10/10/08 12:45
by Hannah Prevett
Texperts, Multimaps, and Glasses Direct all have one thing in common: they all started in their founders’ bedrooms.
Search engine giant Google was built by two boys in a rented garage, not by a technology titan employing thousands of researchers and engineers but just by two brilliant boys with a jolly good idea.
“Low budget research ideas are challenging big corporations,” Craig Barrett, chairman at technology behemoth Intel declared during a recent presentation at the Saïd Business School, Oxford. “The three major challenges for Microsoft have not come from large corporations but from a single idea with one or two researchers,” he continued.
There is much to be said for good ideas. One of the features in this month’s Growing Business magazine looks at Jerome Touze co-founder of Wayn.com, a social networking site for travellers and holidaymakers. When he originally conceived of the idea, Touze was worried about the fact that he had little business acumen and was far from a technology whiz kid.

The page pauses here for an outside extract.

PET-OMat-S (machine-learned potential) predicts that ordered Zr0.4Ti0.6N in Immm, orthorhombic has a lowest zone-center optical phonon frequency (negative if imaginary) of 129.7 cm^-1. PBE gives a sheet of SnO2 a theoretical smallest direct gap of 3.109 eV. PET-OMat-S+D3(BJ) (machine-learned potential) predicts that ordered In0.5Al0.5P in P-4m2, tetragonal (+0.8% uniaxial strain along [001]) has a strain energy of 0.291 meV atom⁻¹ and a uniaxial tensile stress (negative in compression) of 0.517 GPa. HSE06@PBE predicts that ordered In0.4Al0.6P in Imm2, orthorhombic has a theoretical Eg of 1.94 eV. LAK predicts that BiScO3 in P4mm (remark: doubtful: it includes the strain energy of another functional's geometry) has a relative energy E_rel (reference: R3c structure) of 91.84 meV atom⁻¹. PET-MAD-S 1.6 (machine-learned potential) predicts that AgZnSi in P-6m2, hexagonal has a cell volume per atom of 16.4 A^3/atom. PBEsol predicts that In2Sc5N7 in I-4m2, tetragonal has an electron effective mass m* of 0.36 m0. PBE0@PBE predicts that ZnHfO3 in R3c, rhombohedral has a theoretical Eg of 6.20 eV. PET-OMat-S (machine-learned potential) predicts that TiBi2FeO6 in C2/m, monoclinic (remark: without LO-TO splitting) has a highest optical phonon frequency at Γ of 621 cm^-1. EAM (force field) predicts that FePt2Ni5 in P4/mmm, tetragonal (+1.5% biaxial strain in the (001) plane) has a strain energy of 2.312 meV atom⁻¹ and a mean in-plane stress σ∥ (positive = tensile) of 2.042 GPa. r²SCAN predicts that calcite-type InBO3 in R-3c, rhombohedral has a theoretical smallest direct gap of 4.035 eV. Measurements on Ga0.25Al0.75N (alloy, P63mc) find a band gap of 5.2 eV (film, doped, 295 K, photoluminescence). HSE06@PBE predicts that ordered Ga0.25Al0.75N in C2/m, monoclinic (+2% biaxial strain in the (001) plane) has a theoretical Eg of 3.69 eV.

Has this held him back? Far from it – as Jon Card points out in his article Wayn.com now was 13.5 million users and is still growing.
Another high profile, yet little known until today (thanks to the Metro newspaper) is that it was Richard Branson who initially came up with the idea for the Now that’s what I call music compilation CD series.
The series, celebrating its 25th anniversary this year, was launched in 1983 following a conversation with Virgin boss Richard Branson and one-time rival EMI about collaborating on a compilation project. The series was an instant hit and to date 70 albums have been released.
Which goes to show, you don’t need to be an expert in your chosen field to be massively successful and make mega bucks: but being Richard Branson helps.